Maggie: And married people earn more money—it’s not just two incomes, but having a life partner seems to help you manage your career better, both husband and wives make more money than otherwise similar singles. Married couples also manage money better, are less likely to say they have trouble paying bills even when they make no more money than singles.

Linda: Among people nearing retirement, married people have assets more than twice as high as single people.

Q. If marriage is such a good deal, why is it in trouble?

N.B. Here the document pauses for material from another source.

First-principles data

| crystal | system | functional | remark | result |
|---|---|---|---|---|
| CHOH adsorbed on Mo(110) with an F precoverage of 10.7 nm⁻² | 1.12 nm² cell | optB88-vdW//rev-vdW-DF2 | the same calculation in rev-vdW-DF2 missed its lab check on clean surfaces; the layer rearranges into a higher form than its reference, and a lower one may exist; the layer has a lower arrangement that the search missed | formation energy referenced to gas-phase CH4, H2O and H2 1.06 eV |
| HF-induced Si–C bond rupture in Si(CH2SiH3)(OH)2-CH2SiH3 (a molecular model of SiC or SiCO) in aqueous media | 3 further explicit waters, etchant at 1 mol/L, dissociative path | PBE0-D3(BJ)/SMD//B3LYP-D4 | this method missed its lab check; no saddle was found, so a constrained structure stands in for it | G_rel of TS3 (forming Si···F bond, 3 H transfers, zero at separated reactants, 25 °C) 128.1 kJ/mol |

Linda: A sort of vicious cycle. Divorce laws changed and that caused an increase in divorce. As more marriages ended, men, and especially women, began to hedge their bets, investing in their own education and career rather than their husband’s. Having children is riskier when marriages don’t last, so people had fewer, but having children does hold marriages together. As more women worked, they spent less time and effort on their marriages and their marriages suffered. And as women and men were less financially dependent on marriage, they didn’t try as hard to make things work, so more often they didn’t.

Q. But isn’t divorce better for kids than a bad marriage?

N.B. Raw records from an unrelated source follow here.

DFT results

crystal & space group & method & result \\
\hline
trigonal RbNaCdSe2 & P3m1 & r2SCAN+rVV10 shifted to the HSE06 gap & calculated onset above band gap 0.08 eV; onset of direct absorption at 10 per μm 2.99 eV; direct absorption at 589 nm 2.7 per μm; efficiency of an ideal solar cell 0.5 μm thick by direct absorption 25.7 % \\
tetragonal Ti2NiRh2CuAl2 & P-4m2 & DFT-r2SCAN & electrons per atom (filled shells, Cu 3d) 9.7; band centre from the Fermi level (filled shells, Cu 3d) -3.66 eV; electrons per atom (filled shells, Al 3p) 2.6; band centre from the Fermi level (filled shells, Al 3p) -3.56 eV \\
Ti4GaSbN2 & P-6m2 & DFT-r2SCAN & interband ε2 (3 eV) 11; interband ε2 (5 eV) 11 \\
hexagonal BaAgZn & P-6m2 & DFT-r2SCAN & states at the Fermi level per eV per atom of its element (Ba 5d) 1.04; states at the Fermi level per eV per atom of its element (Ag 4d) 0.033; states at the Fermi level per eV per atom of its element (Zn 3d) 0.004 \\
Eu2GdOsO6 & R-3 & DFT-r2SCAN & energy above hull 79 meV/atom; cohesive energy 6.08 eV/atom; density 8.98 g/cm³; formation energy with spin-orbit coupling -2.727 eV/atom \\
trigonal LaAgCdAs2 & P3m1 & r2SCAN shifted to the HSE06 gap & refractive index at long wavelengths 3.76; electronic permittivity 14.1; refractive index at 589 nm 5.28; birefringence at long wavelengths 0.074; birefringence at 589 nm 0.389; onset of direct absorption at 1 per μm 1.15 eV \\
hexagonal CaAgSn & P-6m2 & DFT-r2SCAN & absorption of a small sphere in water (400 to 700 nm) 16 μm²/μm³; absorption of a small sphere in water (700 to 1350 nm) 4.3 μm²/μm³ \\
tetragonal K3Sn2Br7 & I4/mmm & r2SCAN+rVV10 & electron density of states mass 0.83 m_e; effective density of conduction states at 300 K 1.9e+19 per cm³; distance to the next conduction band 0.00 eV; hole mass 0.14 m_e; hole density of states mass 0.43 m_e; effective density of valence states at 300 K 7e+18 per cm³ \\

Linda: No, except in special circumstances, children are better off if their parents stay married—even if the marriage is not particularly satisfying. But is the marriage is physically violent or high-conflict, children are probably better off if their parents divorce.

Maggie: Children in high-conflict families can get some psychological relief from divorce—if the parents stop fighting. if divorced parents keep fighting, it’s a disaster for children, worse than high-conflict marriages. But partly it depends on what you mean by a bad marriage; research shows that most divorces aren’t taking place in high-conflict households but low-conflict ‘boring’ marriages. These divorces do not benefit children at all and are very risky for the adults involved too, compared to the better option of improving the marriage.

Linda: Research we did for the book showed that husbands and wives who said that they were quite unhappy with their marriage who stayed married were much happier five years later. In fact, nearly three-fifths of those who were miserable earlier rated their marriage as quite happy or even very happy if they stuck with it.

Maggie; So just as good marriages go bad, bad marriages "go good" and they are more likely to do so if friends, family, professionals, communities and the legal system understand and support the importance of enduring marriages. Once we begin looking seriously for answers, we’ll find lots of ways that families, clergy, educators, counselors, judges, welfare administrators, communities and public policy can help strengthen marriage and reduce divorce. That’s what we hope this book will accomplish.